The Origins of the Modern MP. . - Reviews - The Role of the Member of Parliament Since 1868 - book review
Contemporary Review, March, 2002 by Robert S. Redmond
The Role of the Member of Parliament since 1868. Michael Rush. Oxford University Press. [pounds sterling]30.00. 239 pages. ISBN 0-19-827577-3.
This book is based on a thorough study of Parliament after many years spent in research. Michael Rush, without doubt, has knowledge gained from long-standing membership of the Study of Parliament Group founded in 1964. The group consists of officers of both Houses and academics with particular interests and contacts with MPs. Here is, without doubt, an erudite history of the period from 1868 when the Party system as we know it began.
Parliament has evolved gradually - sometimes imperceptibly - so that it is a very different place from what it was. If this sounds like a contradiction, one need only refer to a Hansard of any time in the nineteenth century to realise how different are the routines of today. Parliament has grown from an original English base and has absorbed the unions of Scotland and Ireland. Mr Rush does not mention the recent devolution of Scotland, Wales and Northern Ireland or the arrival of the E.U. He does not prognosticate on those things, although they are already important. So is the custom of debates in Westminster Hall.
The author rehearses the old arguments about whether MPs are delegates or representatives rightly quoting Edmund Burke. In his final chapter he reports on surveys of MPs in 1994 and 1997. They were asked to declare their priorities - Country, Constituency or Party. His tables show changes and differences in the answers of Conservative and Labour MPs. It does not seem to have occurred to him or the questioners that every MP must believe that his/her Party should be in power for the good of the Country and that others are wrong. Given that kind of faith, what is the difference in priority between party and Country?

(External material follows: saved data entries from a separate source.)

1. a-Al₂O₃ with a surface OH coverage of 7.2 per nm², (diethylamino)trimethylsilane adsorbed, slab cell with a surface area of 1.11 nm²: rev-vdW-DF2//r²SCAN+rVV10 (remark: not checked against measurements; one patch of a glass that a learned potential made; the slab has a lower form) molecular E_ads, negative for exothermic adsorption -1.00 eV
2. freestanding (101)-oriented tetragonal HfO₂ (P42/nmc) thin film with a thickness of 6 cation layers, indexed on a 3.6 × 3.6 × 5.2 Å cell, bare, doped with 1 Al for Hf and 1 interstitial H per 45 Å² cell, dopants in the outermost cation layer: LDA on r²SCAN+rVV10 geometries (remark: the same calculation in r2SCAN+rVV10 missed its lab check; includes the doped film's leaving its phase; the doped film is only metastable with the dopants in the middle) segregation energy relative to the film center (negative = favorable) -1.764 eV per Al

DFT results

With BSE on r²SCAN, we obtain for Be2Sn2AsP3 (C2) a linear dichroism of the Be K edge of 1.47 Mb and a depth of the Be K edge's first peak under the conduction band by the Bethe-Salpeter equation of -2.0 eV.
Calculations on RaTeO4 (Pbcn) with G0W0 with spin-orbit coupling yield a computed band gap of 4.89 eV.
Measurements on GeSe (Pnma) find a smallest direct gap of 1.21 eV (orthorhombic layered, 300 K, photoreflectance). Calculations on orthorhombic GeSe with HSE06 hybrid DFT yield a computed least direct gap of 1.36 eV.
With r²SCAN+rVV10, we obtain for Hf3GaN (Cmcm) a shear modulus of 108 GPa and a Young's modulus of 268 GPa.
With r2SCAN meta-GGA, we obtain for Nd3AlGe3 (Imm2) a density of 6.64 g/cm³, an energy above competing phases of 31 meV/atom and a states at Fermi level of 0.43 per eV per atom.
With HSE06 hybrid DFT, we obtain for ScAlN2 (Pmc21) (temperature: 300, grain: 1) a lattice thermal conductivity along c at 300 K by the Boltzmann equation in HSE06 of 58.35 W/(m K).
Calculations on Cs3SbS3 (P213) with r²SCAN+rVV10 yield a shear modulus of 6 GPa and a Young's modulus of 16 GPa.
Calculations on Sr3YIr8 (R3m) with r2SCAN meta-GGA (remark: the magnetic order is undecided) yield a net moment of 0.13 μB per atom.
With r2SCAN meta-GGA, we obtain for TmTa3C4 (Cmmm) a width of the hyperbolic range of photon energy of 0.00 eV, a chroma C* of 8, a lightness L* of 62.2, a redness a* of 3, a yellowness b* of -8 and a least plasma energy over polarisations of 5.35 eV.
Calculations on Ca6N3I2Br (P-3m1) with r2SCAN meta-GGA yield a shear modulus of 38 GPa and a Young's modulus of 92 GPa.
Calculations on ScV3O9 (P21/m) with HSE06 hybrid DFT yield a volume of 11.5 Å³ per atom.
In the lab, KO3 (I4/mcm) shows a formation enthalpy of -260 kJ/mol (298 K). With r2SCAN meta-GGA, we obtain for KO3 (I4/mcm) an energy of formation of -0.67 eV per atom.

To some, politics is a vocation. But, we are asked, does this mean the MP lives FOR politics or ON politics? Can it not be, as suggested, that MPs live for the political life and simply accept the pay for it? A further question posed in the book is whether politics is a profession or a career. There is no professional qualification and no code of conduct.
Do all MPs hope for office? The book quotes statistics about this and suggests there is not always a burning ambition. Some MPs, interviewed on entry into Parliament, give evasive answers. Some are modest, but can they always be taken seriously? The backbenches were right for me and I relished the freedom to dabble in any subject. I feel entitled, therefore, to doubt what these statistics infer. Far too many MPs, to my knowledge, see themselves as failures if they are not in government quickly.
The evolution of procedures is well explained. While, today, some complain about the pressures from the Whips' Office and about a Government's ability to secure the passage of legislation, it is right that we should understand how it has all come about. Obstruction by the Irish Nationalists led by Parnell and John Redmond, for example, brought the closure motion and time table or 'guillotine'. It is interesting that Gladstone failed to realise what was coming. It is reported by Rush that he said 'They are Gentlemen, they will never go to that length'. In other words, they would respect traditions. Joseph Ronayne (MP for Cork City, 1872-6) had no such inhibitions. 'We will never make any impression on the House until we interfere in English business'. By such methods they forced their aim - Home Rule - into attention, but changed the ways of Parliament for ever.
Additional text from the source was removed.